Firstly AIPAC hasn’t been responsible for making Israel a Republican Cause, the Democrats have been responsible. I began writing about the Democrats’ move away from supporting Israel in 2007. By 2012 they removed all the pro-Israel planks from their Convention Platform, eventually adding back one (Jerusalem) to a chorus of boos at the convention.
AIPAC has worked to get the Republicans to tone down their pro-Israel stance because it was better than the Democratic position. They didn’t want Israel to become a GOP cause. They pushed through changes to the 2012 GOP platform included the removal of support for an “undivided” Jerusalem as Israel’s capital, as well as the removal of language calling for the relocation of the U.S. embassy in Israel to Jerusalem.
The 2016 platform put back the Jerusalem plank and more. It stated that Jerusalem as the eternal and indivisible capital of the Jewish state” and respects Israel’s sovereignty in negotiating a lasting peace in the region. It also opposes “any measures intended to impose an agreement or dictate borders.”
It goes on to say.
We reject the false notion that Israel is an occupier. Support for Israel is an expression of Americanism, and it is the responsibility of our government to advance policies that reflect Americans’ strong desire for a relationship with no daylight between America and Israel.
It also recognizes that the BDS movement is anti-Semitic in nature and seeks to destroy Israel” and calls for federal legislation “to thwart actions that are intended to limit commercial relations with Israel, or persons or entities doing business in Israel or in Israeli-controlled territories, in a discriminatory manner.”

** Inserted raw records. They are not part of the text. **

Relaxed structures: F-43m InP(100) on Pbam PbZrO3(001)

4 cells of InP(100) on 1 of PbZrO3(001), with [010] along [100]; the film is strained by +0.3% and −0.1% in the plane and −0.1% along its normal. The learned potential PET-MAD placed the film on the substrate, for up to three pairs of terminations. DFT then relaxed up to 6 Å on each side of the interface, with the rest of the substrate held and the rest of the film rigid, and the same atoms of each slab alone.

The interface (32 In, 72 O, 32 P, 24 Pb and 24 Zr atoms), relaxed in r2SCAN+rVV10:
184
Lattice="5.8805 0 0 0 11.8044 0 0 0 60.48" pbc="T T F"
Pb 0.816 1.592 6.957
Pb 3.759 4.315 6.956
Pb 1.85 7.668 7.299
O 4.185 7.847 7.261
O 1.24 9.854 7.26
Pb 4.792 10.034 7.293
O 4.606 2.264 7.423
O 1.671 3.641 7.422
O 0.28 0.316 8.85
O 3.228 5.578 8.855
O 0.258 6.092 9.091
O 3.192 11.617 9.088
Zr 4.489 7.271 9.226
Zr 1.544 10.436 9.225
Zr 4.364 1.495 9.36
Zr 1.427 4.406 9.359
O 2.529 8.52 9.365
O 5.467 9.186 9.364
O 2.973 2.888 9.867
O 0.034 3.013 9.864
Pb 1.242 1.543 11.347
Pb 4.179 4.365 11.347
O 4.12 7.146 11.29
O 1.182 10.557 11.289
O 4.71 1.018 11.369
O 1.774 4.884 11.37
Pb 1.685 7.46 11.358
Pb 4.629 10.252 11.36
O 0.182 2.816 13.131
O 3.122 3.086 13.131
O 2.759 8.718 13.131
O 5.699 8.989 13.131
Zr 4.36 1.469 13.396
Zr 1.42 4.433 13.396
Zr 4.46 7.371 13.396
Zr 1.52 10.335 13.396
O 2.94 0 13.577
O 0 5.902 13.577
O 0 0 13.784
O 2.94 5.902 13.784
Pb 1.189 1.45 15.442
O 4.562 1.858 15.442
O 1.622 4.045 15.442
Pb 4.129 4.452 15.442
Pb 1.752 7.352 15.442
O 4.259 7.76 15.442
O 1.319 9.947 15.442
Pb 4.692 10.354 15.442
O 0 0 17.099
O 2.94 5.902 17.099
O 2.94 0 17.306
O 0 5.902 17.306
Zr 4.36 1.469 17.487
Zr 1.42 4.433 17.487
Zr 4.46 7.371 17.487
Zr 1.52 10.335 17.487
O 0.182 2.816 17.752
O 3.122 3.086 17.752
O 2.759 8.718 17.752
O 5.699 8.989 17.752
O 4.705 1.11 19.538
Pb 1.231 1.52 19.538
Pb 4.172 4.382 19.538
O 1.764 4.792 19.538
O 4.116 7.013 19.538
Pb 1.709 7.422 19.538
Pb 4.649 10.284 19.538
O 1.176 10.694 19.538
O 0.182 2.816 21.324
O 3.122 3.086 21.324
O 2.759 8.718 21.324
O 5.699 8.989 21.324
Zr 4.36 1.469 21.589
Zr 1.42 4.433 21.589
Zr 4.46 7.371 21.589
Zr 1.52 10.335 21.589
O 2.94 0 21.77
O 0 5.902 21.77
O 0 0 21.977
O 2.94 5.902 21.977
Pb 1.189 1.45 23.635
O 4.562 1.858 23.635
O 1.622 4.045 23.635
Pb 4.129 4.452 23.635
Pb 1.752 7.352 23.635
O 4.259 7.76 23.635
O 1.319 9.947 23.635
Pb 4.692 10.354 23.635
O 0 0 25.292
O 2.94 5.902 25.292
O 2.939 0.001 25.449
O 5.88 5.901 25.468
Zr 4.367 1.465 25.672
Zr 1.416 4.434 25.672
Zr 4.466 7.373 25.673
Zr 1.513 10.337 25.674
O 0.161 2.827 25.988
O 3.084 3.056 25.963
O 2.798 8.747 25.965
O 5.723 8.975 25.99
O 4.516 1.111 27.731
O 1.721 4.784 27.734
O 4.163 7.011 27.733
O 1.369 10.694 27.731
Pb 1.385 1.566 27.777
Pb 4.202 4.327 27.791
Pb 1.682 7.479 27.794
Pb 4.495 10.24 27.795
O 0.08 2.902 29.388
O 5.814 8.884 29.383
O 3.008 2.983 29.461
O 2.887 8.828 29.454
Zr 4.48 1.466 29.702
Zr 1.401 4.437 29.696
Zr 4.483 7.361 29.695
Zr 1.4 10.339 29.703
O 5.873 5.889 29.813
O 5.864 11.785 29.931
O 2.933 0.005 30.035
O 2.934 5.906 30.085
In 2.957 5.887 32.199
In 2.96 11.787 32.166
P 4.628 1.693 32.656
P 1.277 4.181 32.655
P 4.637 7.593 32.655
P 1.288 10.081 32.656
In 0.019 11.789 34.144
In 2.954 2.932 34.184
In 0.018 5.887 34.154
In 2.962 8.84 34.185
P 1.489 1.443 35.648
P 4.421 4.426 35.647
P 1.494 7.348 35.648
P 4.427 10.331 35.648
In 0.018 2.936 37.117
In 2.958 5.887 37.117
In 0.018 8.838 37.117
In 2.958 11.789 37.117
P 4.428 1.46 38.587
P 1.488 4.411 38.587
P 4.428 7.363 38.587
P 1.488 10.314 38.587
In 2.958 2.936 40.057
In 0.018 5.887 40.057
In 2.958 8.838 40.057
In 0.018 11.789 40.057
P 1.488 1.46 41.527
P 4.428 4.411 41.527
P 1.488 7.363 41.527
P 4.428 10.314 41.527
In 0.018 2.936 42.996
In 2.958 5.887 42.996
In 0.018 8.838 42.996
In 2.958 11.789 42.996
P 4.428 1.46 44.466
P 1.488 4.411 44.466
P 4.428 7.363 44.466
P 1.488 10.314 44.466
In 2.958 2.936 45.936
In 0.018 5.887 45.936
In 2.958 8.838 45.936
In 0.018 11.789 45.936
P 1.488 1.46 47.406
P 4.428 4.411 47.406
P 1.488 7.363 47.406
P 4.428 10.314 47.406
In 0.018 2.936 48.876
In 2.958 5.887 48.876
In 0.018 8.838 48.876
In 2.958 11.789 48.876
P 4.434 1.466 50.34
P 1.482 4.408 50.336
P 4.434 7.369 50.34
P 1.482 10.31 50.336
In 2.956 2.939 51.822
In 0.021 5.888 51.825
In 2.956 8.841 51.822
In 0.021 11.79 51.825
P 1.702 1.25 53.376
P 4.218 4.625 53.375
P 1.702 7.152 53.376
P 4.218 10.527 53.375
In 0.011 2.929 53.579
In 0.011 8.831 53.579

The strained slab of F-43m InP(100) alone (32 In and 32 P atoms), relaxed in r2SCAN+rVV10:
64
Lattice="5.8805 0 0 0 11.8044 0 0 0 34.56" pbc="T T F"
In 2.967 5.879 6.637
In 2.969 11.78 6.636
P 4.647 1.657 6.889
P 1.289 4.198 6.889
P 4.646 7.56 6.889
P 1.29 10.099 6.888
In 2.967 2.927 8.448
In 2.967 8.829 8.449
In 0.026 5.878 8.453
In 0.028 11.78 8.452
P 1.501 1.448 9.936
P 4.435 4.403 9.936
P 1.501 7.35 9.936
P 4.435 10.306 9.936
In 0.027 2.925 11.404
In 2.967 5.876 11.404
In 0.027 8.827 11.404
In 2.967 11.778 11.404
P 4.438 1.449 12.874
P 1.497 4.4 12.874
P 4.438 7.351 12.874
P 1.497 10.302 12.874
In 2.967 2.925 14.344
In 0.027 5.876 14.344
In 2.967 8.827 14.344
In 0.027 11.778 14.344
P 1.497 1.449 15.814
P 4.438 4.4 15.814
P 1.497 7.351 15.814
P 4.438 10.302 15.814
In 0.027 2.925 17.283
In 2.967 5.876 17.283
In 0.027 8.827 17.283
In 2.967 11.778 17.283
P 4.438 1.449 18.753
P 1.497 4.4 18.753
P 4.438 7.351 18.753
P 1.497 10.302 18.753
In 2.967 2.925 20.223
In 0.027 5.876 20.223
In 2.967 8.827 20.223
In 0.027 11.778 20.223
P 1.497 1.449 21.693
P 4.438 4.4 21.693
P 1.497 7.351 21.693
P 4.438 10.302 21.693
In 0.027 2.925 23.163
In 2.967 5.876 23.163
In 0.027 8.827 23.163
In 2.967 11.778 23.163
P 4.443 1.455 24.627
P 1.491 4.396 24.623
P 4.443 7.357 24.627
P 1.491 10.299 24.623
In 2.965 2.927 26.109
In 0.03 5.877 26.112
In 2.965 8.83 26.109
In 0.03 11.779 26.112
P 1.712 1.238 27.662
P 4.227 4.613 27.662
P 1.712 7.141 27.662
P 4.227 10.515 27.662
In 0.02 2.917 27.866
In 0.02 8.819 27.866

The interface (32 In, 72 O, 32 P, 24 Pb and 24 Zr atoms), relaxed in r2SCAN+rVV10:
184
Lattice="5.8805 0 0 0 11.8044 0 0 0 60.48" pbc="T T F"
Pb 1.123 1.361 7.063
Pb 4.069 4.543 7.071
Pb 1.805 7.257 7.079
Pb 4.75 10.448 7.078
O 4.814 0.945 7.202
O 1.878 4.953 7.203
O 3.997 6.843 7.204
O 1.06 10.867 7.204
O 0.334 2.697 8.884
O 3.272 3.201 8.882
O 2.614 8.608 8.884
O 5.556 9.095 8.878
Zr 4.384 1.483 9.169
Zr 1.443 4.419 9.169
O 5.875 5.896 9.237
Zr 4.435 7.383 9.168
Zr 1.496 10.324 9.169
O 2.944 11.802 9.239
O 2.935 5.903 9.707
O 5.878 11.8 9.708
Pb 1.174 1.439 11.243
O 4.551 1.85 11.231
O 1.608 4.05 11.232
Pb 4.113 4.468 11.244
Pb 1.763 7.347 11.246
O 4.275 7.749 11.231
O 1.337 9.956 11.232
Pb 4.701 10.369 11.246
O 0 0 12.895
O 2.94 5.902 12.895
O 2.94 0 13.102
O 0 5.902 13.102
Zr 4.36 1.469 13.283
Zr 1.42 4.433 13.283
Zr 4.46 7.371 13.283
Zr 1.52 10.335 13.283
O 0.182 2.816 13.548
O 3.122 3.086 13.548
O 2.759 8.718 13.548
O 5.699 8.989 13.548
O 4.705 1.11 15.334
Pb 1.231 1.52 15.334
Pb 4.172 4.382 15.334
O 1.764 4.792 15.334
O 4.116 7.013 15.334
Pb 1.709 7.422 15.334
Pb 4.649 10.284 15.334
O 1.176 10.694 15.334
O 0.182 2.816 17.12
O 3.122 3.086 17.12
O 2.759 8.718 17.12
O 5.699 8.989 17.12
Zr 4.36 1.469 17.385
Zr 1.42 4.433 17.385
Zr 4.46 7.371 17.385
Zr 1.52 10.335 17.385
O 2.94 0 17.566
O 0 5.902 17.566
O 0 0 17.773
O 2.94 5.902 17.773
Pb 1.189 1.45 19.431
O 4.562 1.858 19.431
O 1.622 4.045 19.431
Pb 4.129 4.452 19.431
Pb 1.752 7.352 19.431
O 4.259 7.76 19.431
O 1.319 9.947 19.431
Pb 4.692 10.354 19.431
O 0 0 21.088
O 2.94 5.902 21.088
O 2.94 0 21.295
O 0 5.902 21.295
Zr 4.36 1.469 21.476
Zr 1.42 4.433 21.476
Zr 4.46 7.371 21.476
Zr 1.52 10.335 21.476
O 0.182 2.816 21.741
O 3.122 3.086 21.741
O 2.759 8.718 21.741
O 5.699 8.989 21.741
O 4.705 1.11 23.527
Pb 1.231 1.52 23.527
Pb 4.172 4.382 23.527
O 1.764 4.792 23.527
O 4.116 7.013 23.527
Pb 1.709 7.422 23.527
Pb 4.649 10.284 23.527
O 1.176 10.694 23.527
O 0.177 2.824 25.274
O 3.112 3.077 25.323
O 2.784 8.74 25.311
O 5.72 8.961 25.261
Zr 4.371 1.472 25.564
Zr 1.451 4.436 25.577
Zr 4.425 7.376 25.577
Zr 1.506 10.326 25.565
O 2.931 0.006 25.78
O 5.859 5.881 25.753
O 2.938 5.9 26.018
O 5.873 11.798 25.974
O 4.591 1.857 27.621
O 1.359 4.071 27.632
O 4.532 7.718 27.634
O 1.284 9.943 27.621
Pb 1.228 1.41 27.652
Pb 4.37 4.532 27.657
Pb 1.496 7.3 27.741
Pb 4.649 10.401 27.675
O 2.953 5.882 29.236
O 0.009 0.003 29.304
O 2.956 11.784 29.309
O 0.02 5.922 29.415
Zr 4.306 1.488 29.583
Zr 1.508 4.414 29.591
Zr 4.365 7.375 29.595
Zr 1.567 10.328 29.583
O 2.987 2.994 29.728
O 2.826 8.745 29.695
O 0.042 2.905 29.966
O 5.795 8.924 29.96
In 0.02 2.924 32.081
In 0.001 8.855 32.074
P 4.212 1.23 32.547
P 1.693 10.544 32.544
P 1.688 4.641 32.553
P 4.216 7.136 32.552
In 2.954 2.938 34.047
In 2.951 8.839 34.046
In 0.013 5.888 34.075
In 0.012 11.79 34.074
P 1.477 1.476 35.541
P 4.428 4.398 35.543
P 1.476 7.38 35.542
P 4.427 10.3 35.541
In 0.012 2.938 37.011
In 2.952 5.889 37.011
In 0.012 8.84 37.011
In 2.952 11.791 37.011
P 4.422 1.462 38.481
P 1.482 4.413 38.481
P 4.422 7.364 38.481
P 1.482 10.315 38.481
In 2.952 2.938 39.951
In 0.012 5.889 39.951
In 2.952 8.84 39.951
In 0.012 11.791 39.951
P 1.482 1.462 41.421
P 4.422 4.413 41.421
P 1.482 7.364 41.421
P 4.422 10.315 41.421
In 0.012 2.938 42.891
In 2.952 5.889 42.891
In 0.012 8.84 42.891
In 2.952 11.791 42.891
P 4.422 1.462 44.361
P 1.482 4.413 44.361
P 4.422 7.364 44.361
P 1.482 10.315 44.361
In 2.952 2.938 45.831
In 0.012 5.889 45.831
In 2.952 8.84 45.831
In 0.012 11.791 45.831
P 1.482 1.462 47.3
P 4.422 4.413 47.3
P 1.482 7.364 47.3
P 4.422 10.315 47.3
In 0.012 2.938 48.77
In 2.952 5.889 48.77
In 0.012 8.84 48.77
In 2.952 11.791 48.77
P 4.416 1.458 50.231
P 1.488 4.419 50.234
P 4.416 7.361 50.231
P 1.488 10.322 50.234
In 2.955 2.939 51.72
In 0.01 5.892 51.717
In 2.955 8.841 51.72
In 0.01 11.794 51.717
P 1.272 1.675 53.27
P 4.636 4.203 53.27
P 1.272 7.577 53.27
P 4.636 10.105 53.27
In 2.945 5.881 53.473
In 2.945 11.784 53.473

The interface (32 In, 72 O, 32 P, 24 Pb and 24 Zr atoms), relaxed in r2SCAN+rVV10:
184
Lattice="5.8805 0 0 0 11.8044 0 0 0 60.48" pbc="T T F"
O 0.055 2.835 7.002
O 2.994 3.064 7.003
O 2.888 8.742 7
O 5.832 8.959 6.99
O 2.938 0.002 7.276
Zr 4.312 1.585 7.304
Zr 1.372 4.317 7.305
O 5.872 5.895 7.282
Zr 4.505 7.492 7.303
Zr 1.564 10.216 7.306
O 2.937 5.903 7.587
O 0.001 11.802 7.586
Pb 1.255 1.322 9.102
Pb 4.201 4.589 9.099
Pb 1.68 7.224 9.111
Pb 4.617 10.495 9.117
O 4.401 1.775 9.243
O 1.453 4.12 9.244
O 4.426 7.681 9.244
O 1.484 10.019 9.246
O 0.002 0 10.841
O 2.937 5.905 10.838
O 5.878 5.901 11.18
O 2.945 11.802 11.177
Zr 4.368 1.481 11.32
Zr 1.427 4.426 11.319
Zr 4.452 7.381 11.319
Zr 1.513 10.328 11.32
O 0.182 2.816 11.576
O 3.122 3.086 11.576
O 2.759 8.718 11.576
O 5.699 8.989 11.576
O 4.705 1.11 13.362
Pb 1.231 1.52 13.362
Pb 4.172 4.382 13.362
O 1.764 4.792 13.362
O 4.116 7.013 13.362
Pb 1.709 7.422 13.362
Pb 4.649 10.284 13.362
O 1.176 10.694 13.362
O 0.182 2.816 15.148
O 3.122 3.086 15.148
O 2.759 8.718 15.148
O 5.699 8.989 15.148
Zr 4.36 1.469 15.414
Zr 1.42 4.433 15.414
Zr 4.46 7.371 15.414
Zr 1.52 10.335 15.414
O 2.94 0 15.594
O 0 5.902 15.594
O 0 0 15.801
O 2.94 5.902 15.801
Pb 1.189 1.45 17.459
O 4.562 1.858 17.459
O 1.622 4.045 17.459
Pb 4.129 4.452 17.459
Pb 1.752 7.352 17.459
O 4.259 7.76 17.459
O 1.319 9.947 17.459
Pb 4.692 10.354 17.459
O 0 0 19.117
O 2.94 5.902 19.117
O 2.94 0 19.324
O 0 5.902 19.324
Zr 4.36 1.469 19.504
Zr 1.42 4.433 19.504
Zr 4.46 7.371 19.504
Zr 1.52 10.335 19.504
O 0.182 2.816 19.769
O 3.122 3.086 19.769
O 2.759 8.718 19.769
O 5.699 8.989 19.769
O 4.705 1.11 21.555
Pb 1.231 1.52 21.555
Pb 4.172 4.382 21.555
O 1.764 4.792 21.555
O 4.116 7.013 21.555
Pb 1.709 7.422 21.555
Pb 4.649 10.284 21.555
O 1.176 10.694 21.555
O 0.182 2.816 23.341
O 3.122 3.086 23.341
O 2.759 8.718 23.341
O 5.699 8.989 23.341
Zr 4.36 1.469 23.607
Zr 1.42 4.433 23.607
Zr 4.46 7.371 23.607
Zr 1.52 10.335 23.607
O 2.94 0 23.787
O 0 5.902 23.787
O 0 0 23.994
O 2.94 5.902 23.994
O 1.645 4.068 25.648
Pb 4.095 4.45 25.648
O 1.299 9.952 25.648
Pb 4.718 10.364 25.643
Pb 1.189 1.414 25.655
O 4.521 1.839 25.661
Pb 1.776 7.352 25.664
O 4.288 7.729 25.667
O 5.854 11.799 27.219
O 2.957 5.897 27.289
O 2.911 0.032 27.635
Zr 4.388 1.459 27.702
Zr 1.414 4.37 27.705
Zr 4.415 7.419 27.721
Zr 1.522 10.295 27.722
O 5.839 5.873 27.758
O 3.207 3.123 27.935
O 2.681 8.633 27.936
O 0.25 2.719 27.954
O 5.637 9.03 27.981
Pb 4.161 4.539 29.635
O 1.916 4.852 29.619
O 1.037 10.877 29.613
O 4.787 1.055 29.832
Pb 1.264 1.316 29.778
O 4.05 7.042 29.823
Pb 1.622 7.063 29.799
Pb 4.773 10.344 29.837
In 4.226 1.564 31.872
In 4.209 7.454 31.958
P 5.793 3.34 32.503
P 5.791 9.223 32.534
P 2.457 0.019 32.556
P 2.436 5.918 32.638
In 1.208 1.692 34.084
In 4.153 4.579 34.093
In 1.223 7.598 34.145
In 4.13 10.534 34.078
P 5.589 0.224 35.561
P 2.652 3.164 35.582
P 5.575 6.123 35.569
P 2.671 9.09 35.589
In 4.12 1.697 37.044
In 1.18 4.648 37.044
In 4.12 7.599 37.044
In 1.18 10.55 37.044
P 2.65 0.221 38.514
P 5.59 3.172 38.514
P 2.65 6.123 38.514
P 5.59 9.075 38.514
In 1.18 1.697 39.984
In 4.12 4.648 39.984
In 1.18 7.599 39.984
In 4.12 10.55 39.984
P 5.59 0.221 41.454
P 2.65 3.172 41.454
P 5.59 6.123 41.454
P 2.65 9.075 41.454
In 4.12 1.697 42.924
In 1.18 4.648 42.924
In 4.12 7.599 42.924
In 1.18 10.55 42.924
P 2.65 0.221 44.394
P 5.59 3.172 44.394
P 2.65 6.123 44.394
P 5.59 9.075 44.394
In 1.18 1.697 45.864
In 4.12 4.648 45.864
In 1.18 7.599 45.864
In 4.12 10.55 45.864
P 5.59 0.221 47.334
P 2.65 3.172 47.334
P 5.59 6.123 47.334
P 2.65 9.075 47.334
In 4.12 1.697 48.804
In 1.18 4.648 48.804
In 4.12 7.599 48.804
In 1.18 10.55 48.804
P 2.644 0.218 50.264
P 5.596 3.178 50.267
P 2.644 6.12 50.264
P 5.596 9.081 50.267
In 4.118 4.651 51.75
In 4.118 10.553 51.75
In 1.183 1.698 51.753
In 1.183 7.6 51.753
P 5.38 0.434 53.303
P 2.864 2.962 53.303
P 5.38 6.336 53.303
P 2.864 8.864 53.303
In 1.173 4.641 53.506
In 1.173 10.543 53.506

Just like in 2012 AIPAC attempted to tone down the GOP support and convince the platform committee to remove the new language to ensure their platform would not be more pro-Israel than the Democrats’. Thanks to South Carolina state representative and GOP delegate Alan Clemmons, AIPAC failed.
This incident proves that AIPAC has fought against making support for Israel a Republican cause and that Tom Friedman is more full of it than a porta-potty on the last day of a state fair.